Each sub-package had it’s own dependencies I needed to deal with where the imports and dependencies for those packages happen one level deeper when the module actually gets imported. What the user sees, that way it can be imported like a module.
from global_chem_extensions import GlobalChemExtensions
gc = GlobalChem()
cheminformatics = GlobalChemExtensions().cheminformatics()

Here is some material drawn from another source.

Simulation summary

Al5BiAs2Se3 [Pmm2] was studied in PBEsol, where its hole mass (harmonic mean over directions) equals 0.206 m_e, its shear modulus (Hill average) equals 21.82 GPa, its Young's modulus (Hill average) equals 56.13 GPa, its highest zone-centre vibration of the computed cell equals 401.7 cm⁻¹, its energy of mixing from Al5As3Se3 and Al5Bi3Se3 in the Pmm2 structure equals 16.32 meV/atom and its Poisson's ratio (Hill average) equals 0.286.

Turns out you pip install a package and not have all the dependencies to make it work if it never touches the module that depends on that software. This is where it gets tricky. I setup.py
file with the extras_require
option for the different dependencies based on the submodule.
extras_require={
'cheminformatics': [
'partialsmiles', 'pysmiles', 'deepsmiles',
'selfies', 'molvs', 'flask', 'plotly', 'kaleido',
'bokeh', 'molpdf', 'dimorphite_dl',
'scaffoldgraph'
],
'bioinformatics': [
'biopython', 'dna_features_viewer', 'biopandas',
'pypdb'
],
'development_operations': [''],
'quantum_chemistry': ['moly', 'kaleido', 'pyyaml==3.13'],
'forcefields': [
'rdkit-pypi', 'partialsmiles', 'pysmiles', 'deepsmiles',
'selfies', 'molvs'
],
'graphing': ['plotly'],
},
This now gets it where the user installs like so:
pip install global-chem-extensions[cheminformatics]
Which is not as clean as I would like it. And what I did next might not be as best practice where I changed the global-chem
setup file to include the different categories and install the tools via it’s extra requires.
extras_require={
'graphing': ['global-chem-extensions[graphing]'],
'forcefields': ['global-chem-extensions[forcefields]'],
'bioinformatics': ['global-chem-extensions[bioinformatics]'],
'cheminformatics': ['global-chem-extensions[cheminformatics]'],
'quantum_chemistry': ['global-chem-extensions[quantum_chemistry]'],
'development_operations': ['global-chem-extensions[development_operations]'],
'all': [
'global-chem-extensions[graphing]',
'global-chem-extensions[forcefields]',
'global-chem-extensions[bioinformatics]',
'global-chem-extensions[cheminformatics]',
'global-chem-extensions[quantum_chemistry]',
'global-chem-extensions[development_operations]',
]
},
Which worked out pretty well:
pip install global-chem[cheminformatics] --upgrade
This took some time to figure out and was tricky to implement. I don’t know how others have accomplished distribution architectures for python package but I hope this one is robust enough for now.